The two most ‘fun’ bugs that I’ve encountered (I wasn’t responsible for fixing either of them):
For a while, there was an issue on FreeBSD (I can’t remember if this was merged code or a branch) where, on multicore systems, data would be randomly corrupted. Investigation showed that the objects being corrupted were always accessed protected by a lock. The root cause of the bug was that someone had accidentally removed the annotation that caused some locks to be strongly aligned and, occasionally, they would span cache-line boundaries. Until fairly recently, LOCK-prefixed instructions on x86 chips that spanned such a boundary would not trap, they’d just silently not be atomic. This let two threads simultaneously acquire the same lock, but only in very rare cases.
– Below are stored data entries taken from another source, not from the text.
DFT results

According to HSE12, a (10-10) film of Ti2NiAl3 (about 9 Å thick (on the ordered crystal's own axes), with Si for the outermost Al) (remark: doubtful) has an electron work function of 3.97 eV.

According to DFT-HSE06, a (0 1 0) slab of intermetallic Sr2IrGa2 (C2/m, No. 12) (4.3 Å thick layer) has a density of states within about 0.2 eV of the Fermi energy of 0.547 states/eV per atom.

According to HISS+SOC, a (0 0 1) slab of La2Ni3Si2 (lanthanum nickel silicide) (C2/m, No. 12) (11.9 Å thick layer) has a density of states within about 0.2 eV of the Fermi energy of 0.461 states/eV per atom.

According to WC, a Pd-on-Si substitution (Pd_{Si}) (12-fold site) in TiSi2 (titanium disilicide) (C2/c, No. 15) (1/20 substitution) has a density of states within about 0.4 eV of the Fermi energy of 0.361 states/eV per atom.

At the DFT (LDA) level, a neutral Sn vacancy defect (Vac_{Sn}) (next to 4 Ge) in SnGe4Si (Pm, No. 6) (24 atoms per supercell, pure elements as reference) (remark: doubtful: it includes the strain energy of another functional's geometry) shows an E_f of 2.33 eV.

At the DFT-PBEsol level, L12 uranium trialuminide (remark: not the ground state) shows a density of states within about 0.2 eV of the Fermi energy of 1.435 states/eV per atom, an electron spin polarization in an energy window around E_F of 47.58 % and a maximum spin magnetic moment on a single atom of 1.754 μ_B.

At the DFT-HSE06 level, TaNb2CN2 (P3m1, No. 156) shows a density of states within about 0.4 eV of the Fermi energy of 0.240 states/eV per atom.

At the HSEsol level, the (10-10) surface of Sc4PdNi3 (R-3m) (5.2 Å film) shows a theoretical band-gap energy of 0.00 eV.

According to DFT (LDA), a (1 0 0) slab of K2PdS2 (potassium palladium sulfide) (Immm, No. 71) (9.0 Å thick layer) (remark: doubtful: it includes the strain energy of another functional's geometry) has a surface energy σ of 0.99 J m-2.

At the DFT-PBEsol level, a neutral Ni vacancy defect (Vac_{Ni}) in Pd3NiS4 (palladium nickel sulfide) (P4_2/m, No. 84) (32 atoms per supercell, pure elements as reference) shows an E_f of 2.32 eV.

According to r2SCAN+D3(BJ)-ATM, the (010) surface of Zr5CN4 (Immm) (9.1 Å film) has a surface energy σ of 1.80 J m-2.

According to DFT-PBEsol, a neutral Co vacancy defect (Vac_{Co}) in intermetallic MnCoGa2 (I4/mmm, No. 139) (calculated in a cell of 32 atoms) has an average outward relaxation of the first-neighbor shell around the defect of -0.011 Å and a maximum host-atom displacement Δr_max of 0.036 Å.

Computed values

When the (100) surface of Si3C2Ge (I-4m2) (6.5 Å film) is calculated with revPBE+D3(BJ), the DOS within ~0.2 eV of E_F is 0.195 states/eV per atom.

When the (0 0 1) face of NbW2Si6 (Fmmm) (6.8-Å-thick slab) is calculated with PBEsol, the DOS within ~0.2 eV of E_F is 0.638 states/eV per atom.

We ran r2SCAN on the (11-20) face of HfZrCO (R3m) (9.7-Å-thick slab) and found that its DOS within ~0.2 eV of E_F is 0.357 states/eV per atom.

We ran PBEsol on the (11-20) face of ZrNbCN (P3m1) (6.2-Å-thick slab) and found that its DOS within ~0.2 eV of E_F is 0.526 states/eV per atom.

When the (0 0 1) face of tetragonal cesium superoxide (17.9-Å-thick slab) is calculated with PBE+D3(BJ), the DOS within ~0.2 eV of E_F is 2.187 states/eV per atom.

We ran r2SCAN on NbWSi4 (Cmmm) and found that its DOS within ~0.2 eV of E_F is 0.240 states/eV per atom.

When the (100) surface of γ''-Ni3Nb (I4/mmm) (7.3 Å film) is calculated with PBEsol, the DOS within ~0.2 eV of E_F is 1.055 states/eV per atom.

We ran LDA on the (0 0 1) face of orthorhombic dinickel germanide (10.9-Å-thick slab) and found that its DOS within ~0.2 eV of E_F is 0.544 states/eV per atom.

When TiSnS2Se2 (Cm) is calculated with LDA, the DOS within ~0.2 eV of E_F is 0.269 states/eV per atom.

We ran PBEsol on the (010) surface of Pt2Mo-type VNi2 (Immm) (3.5 Å film) and found that its DOS within ~0.2 eV of E_F is 2.163 states/eV per atom.

We ran PBE+D3(BJ) on the (1 1 0) face of Li2ZnGe (F-43m) (6.5-Å-thick slab) and found that its DOS within ~0.2 eV of E_F is 0.347 states/eV per atom.

When a two-dimensional (2D) nanosheet of ordered Ta0.75Nb0.25S2 (P-3m1) (1L nanosheet) is calculated with rVV10 (remark: doubtful), the DOS within ~0.2 eV of E_F is 0.504 states/eV per atom.

We ran PBE on the (1 0 0) face of Fe3Co2Pd (Cmmm) (4.0-Å-thick slab) and found that its DOS within ~0.2 eV of E_F is 0.887 states/eV per atom, its spin polarization ratio near the Fermi energy is -71.86 % and its maximum spin magnetic moment on a single atom is 3.058 μ_B.

When the (11-20) face of CoAgAl4 (R-3m) (6.2-Å-thick slab) is calculated with r2SCAN, the DOS within ~0.2 eV of E_F is 0.563 states/eV per atom.

When nickel monoboride (NiB) (Cmcm) is calculated with BLYP, the DOS within ~0.2 eV of E_F is 0.283 states/eV per atom and the average Fermi velocity is 4.787 10⁵ m/s.

We ran PBEsol on the (1 1 0) face of TiVC2 (P4/mmm) (12.6-Å-thick slab) and found that its DOS within ~0.2 eV of E_F is 0.353 states/eV per atom.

DFT (r2SCAN) predicts that orthorhombic Ca2Pt2Hg (space group Immm) has a mean atomic volume of 22.3 Å³ per atom.
Experiment gives NaMgSb (P4/nmm) a volume of 27.57 Å³/atom (diffraction). HSE06+D3 predicts that NaMgSb (space group Pnma) has a mean atomic volume of 24.4 Å³ per atom.
DFT (r2SCAN) gives tetragonal LaAuPb5 (space group P4/mmm) a formation enthalpy of -0.26 eV atom⁻¹.
hybrid DFT (HSE06) predicts that rhombohedral CaAl2P2 (space group R-3m) has a computed band gap of 0.80 eV.
PBEsol, for the best-conducting or the mean polarisation gives hexagonal BaMg3Al2 (space group P6/mmm) (wavelength: 250, thickness: 10) a lowest plasmon energy for the most conductive or the average polarisation of 10.19 eV.
DFT (PBEsol) predicts that tetragonal IrCuBe2 (space group P4/mmm) has a ρ(300 K) for 8 nm × 8 nm wire of 19.4 μΩ cm.
When RhSb (Pnma) is measured, the volume is 18.23 Å³/atom (diffraction). DFT (r2SCAN) predicts that MnP-type RhSb has a mean atomic volume of 18.6 Å³ per atom.
DFT (r2SCAN) predicts that orthorhombic SrGeH (space group Cmcm) has a logarithmic average phonon frequency ω_log of 11.0 meV, a r2SCAN London penetration depth λL in the clean limit of 68 nm, a ξ0 (clean limit, r2SCAN) of 369 nm, a spread of SC gap Δ(k) over the FS, r2SCAN of 55 % and a λ⟨ω²⟩ (r2SCAN) of 325 meV².
DFT (r2SCAN) predicts that rhombohedral tantalum dihydride (space group R3m) has a highest zone-centre vibrational wavenumber excluding the longitudinal-optical (LO) shift of 1568 cm^-1, a minimum optical vibrational frequency of 99 cm^-1 and a H vibrational wavenumber (in phase with its own images) of 1252 cm^-1.
As measured, Li2GeTeO6 (R3) has a band gap of 4.65 eV (powder, diffuse reflectance). hybrid DFT (HSE06) predicts that rhombohedral Li2GeTeO6 (space group R3) has a computed smallest valence-to-conduction band separation at the same k-point of 5.16 eV.
r²SCAN+rVV10 predicts that Cs2SnH2F4 (space group I4/mmm) has a mean atomic volume of 20.2 Å³ per atom.
r²SCAN+rVV10 predicts that rhombohedral NaBiNb2S4 (space group R-3m) has a degree of current spin polarization (negative when minority-spin dominated) of 0.0 %.
a relaxation time of 10 fs in r²SCAN with spin-orbit coupling gives rhombohedral scandium(III) chloride (space group R-3) (temperature: 600, doping: 21) a doping-optimized n-type power factor at 600 K for a 10 fs scattering time of 24.4 μW/(cm K²) and a maximum p-type power factor at 600 K (τ = 10 fs) of 18.6 μW/(cm K²).
DFT (r2SCAN) predicts that cubic Fe2RuAl (space group F-43m) has a mean atomic volume of 12.8 Å³ per atom.
r²SCAN+rVV10 predicts that GeTeSe (space group I212121) has a magnetization M of 0.00 μ_B/atom.
hybrid DFT (HSE06) predicts that trigonal LaCuZnSb2 (space group P3m1) has a computed band gap of 0.00 eV.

Within r²SCAN, the point defect Al_Sn in Ba3Rh4Sn4 in I-42m, No. 121 (substitution level 1/12) is found to have a substitution energy of 0.33 eV.

Within r²SCAN, B substituting for C (site 4 of 4) in Ti4Ta3NbC8 in P-1 (1 in 16) is found to have a substitution energy of 0.59 eV.

Within GGA-PBEsol, the point defect Co_Cu (next to 8 Al and 4 Pt) in Pt3Cu2Al3 in P4mm, No. 99 (substitution level 1/8) (remark: doubtful) is found to have a substitution energy of -0.54 eV.

The point defect Ni_Pd in SrMg4Pd2 in P42/mnm, No. 136 (substitution level 1/8) was studied in GGA-PBEsol, where its substitution energy equals 1.44 eV.

Within GAM, B substituting for P (site 2 of 2) in Ta5As2P3 in P-6m2 (1 in 9) (remark: doubtful: it includes the strain energy of another functional's geometry) is found to have a substitution energy of 2.00 eV.

Within r²SCAN, the point defect Sn_Al (14-fold site) in LuMn4Al8 in C2/m, No. 12 (substitution level 1/16) is found to have a substitution energy of 0.86 eV.

Within DFT-LDA, Nb substituting for Co in PtCoO2 in R-3m (1 in 7) (remark: doubtful: it includes the strain energy of another functional's geometry) is found to have a substitution energy of -1.83 eV.

The point defect Te_P in B2NP in Pmc21, No. 26 (substitution level 1/16) was studied in rev-vdW-DF2 (remark: doubtful: it includes the strain energy of another functional's geometry), where its substitution energy equals 5.70 eV.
DFT results

r2SCAN+SOC predicts that Sn4CuPt3Ba2 (P-4m2) (external pressure of 0.5 GPa) has a density of electronic states g(E) within roughly 0.2 eV on either side of the Fermi level of 0.471 states/eV per atom. DFT-HSE06 predicts that ordered Hf0.25Ti0.75O2 (Immm) (+1.6% uniaxial deformation along [100]) has a computed Eg^dir of 3.750 eV, a directional harmonic mean hole mass ⟨1/mh*⟩⁻¹ of 1.948 mₑ, an E_strain of 3.476 meV/atom and an applied uniaxial stress (σ > 0 for tension) of 6.358 GPa.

Calculated properties

At the r2SCAN meta-GGA level, HfPd4Al3 (R-3m) (-3% biaxial strain in the (0001) plane, other dimensions held) shows a mean nearest-neighbour (NN) spacing of 2.587 Å, a shortest Hf–X distance (X in the first shell) of 2.699 Å and a longest Hf bond length in the first coordination shell of 2.771 Å.
According to DFT (PBEsol), C1 Cl1 La1 N2 (P2₁/m) (remark: without LO-TO splitting) has a highest optical phonon frequency at Γ of 2068 cm^-1.
At the BLYP level, intermetallic LaRu₂Ga (Cmcm) (at the lattice parameters of LaRu₂Si) shows a DOS within ~0.2 eV of EF of 0.700 states/eV per atom.
According to HISS, trinickel silicide (Fm-3m) has a volume of 10.3 Å³ per atom.
According to HSE06+D3, S4 Sn1 Te1 (P-1) (P-1 atomic arrangement with 58% mixed pairs) has a calculated density of 4.234 g/cm^3, a mean nearest-neighbour (NN) spacing of 2.550 Å, a cell parameter a of 8.335 Å, a lattice parameter b of 8.389 Å and a c lattice constant of 9.866 Å.
According to HISS, intermetallic Mn₃Pt₅ (P2/m) has a calculated electronic band gap of 0.00 eV.
At the PET-OMat-S (machine-learned potential) level, the mercury magnesium telluride Hg₅Mg₂Te₇ (R-3m) shows a minimum optical phonon frequency ω_min at the Γ point (imaginary modes negative) of -56.91 cm^-1.
According to DFT (PBEsol), SiO2 (Ama2) (at 16 GPa) has a me* of 0.48 mₑ. When SiO2 (amorphous) is measured, the electron mass is 0.5 m_e (film, tunnelling effective mass, thermally grown thin oxide, Fowler-Nordheim tunnelling).
At the HSE06+D3 level, C₄H₆N₆O₃ (C2/c) (pressure: 4 GPa) shows a volume of 8.1 Å³ per atom. In experiments on C4H6N6O3 (C2/c) at ambient pressure, the volume is 9.76 Å³/atom (100 K, diffraction).
According to DFT (PBEsol), the copper indium germanide Cu₉In₂Ge (P4/mmm) has a volume of 13.1 Å³ per atom.
At the MS2 level, the ruthenium germanide RuGe (P6₃/mmc) (starting prototype: NiAs) (remark: doubtful) shows an average band velocity magnitude at EF of 2.092 10⁵ m/s.
At the r2SCAN meta-GGA level, the vanadium gallium oxide VGaO₃ (R3c) (at the lattice parameters of AlGaO₃) shows a highest spin magnetic moment among all atomic sites of 1.856 μ_B.
At the r2SCAN meta-GGA level, the rubidium molybdenum sulfide Rb₄MoS₄ (P-43m) ([110]–[001] shear strain: +2.4%) (remark: doubtful) shows a me* of 1.28 mₑ.
According to SCAN, the magnesium mercury manganese telluride Mg₂HgMnTe₄ (P3m1) (remark: not the ground state) has a highest spin magnetic moment among all atomic sites of 4.351 μ_B.
According to r2SCAN meta-GGA, As1 P3 Sn4 (Pm-3m) has a minimum optical phonon frequency ω_min at the Γ point (imaginary modes negative) of 53.15 cm^-1.
At the WC level, SrRuO3 (P63mc) (at 15 GPa) shows a DOS within ~0.2 eV of EF of 0.672 states/eV per atom.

The more fun one was actually a bug in the prototype CHERI CPU. The observable behaviour was that the network was really, really slow. Further investigation showed that we were seeing a lot of packets fail checksums (which caused TCP to retransmit, so no failure was reported to userspace). This was eventually tracked down to the CPU performing speculative loads even of uncached memory. The network interface was a memory-mapped FIFO, so if you read from the MMIO address you popped a word from the network device’s buffer. If you did this in speculation, you silently discarded a word from the packet, so the network stack would see a packet with a mismatched checksum. Amusingly, the Xbox 360 had a similar bug: there is an instruction to perform uncached reads and this can be executed in speculation, which can have observable side effects.
We also had a bug where the SD-card controller on the FPGA platform couldn’t keep up with the CPU’s write rate and so would write alternate blocks. We had 1 GiB of RAM and 512 MiB of SD card, so while the system was working we never actually read back anything that we’d written to disk: it stayed in the buffer cache. It was only after a reboot that we’d find that the root FS was completely broken. This was easier to find because we could look at the SD card, see interleaved zeroes, try a simple boot-and-write, then try a bare-metal write from the CPU without the OS and see that the hardware was at fault.
The most fun bug that I’ve had to find was in the Linux kernel (and, at some point, I really should upstream the fix). In one of the modes for paravirtualised console support (used only by the project I was working on and PV MIPS), it added the virtio console as console 0. It then iterated over consoles and failed to find any. It turns out that the collection that it uses to hold the list of available consoles uses a 0 value of a key as a not-present marker. Registering the console as console 1 fixed the bug. I particularly like this bug, because it took a couple of days to find, but the fix was flipping a single bit (the ASCII code for ‘1’ is one bit different from ‘0’, so it was one bit in both the source and the compiled binary). This is probably the highest ratio of debugging effort to fix size of any bug that I’ve fixed.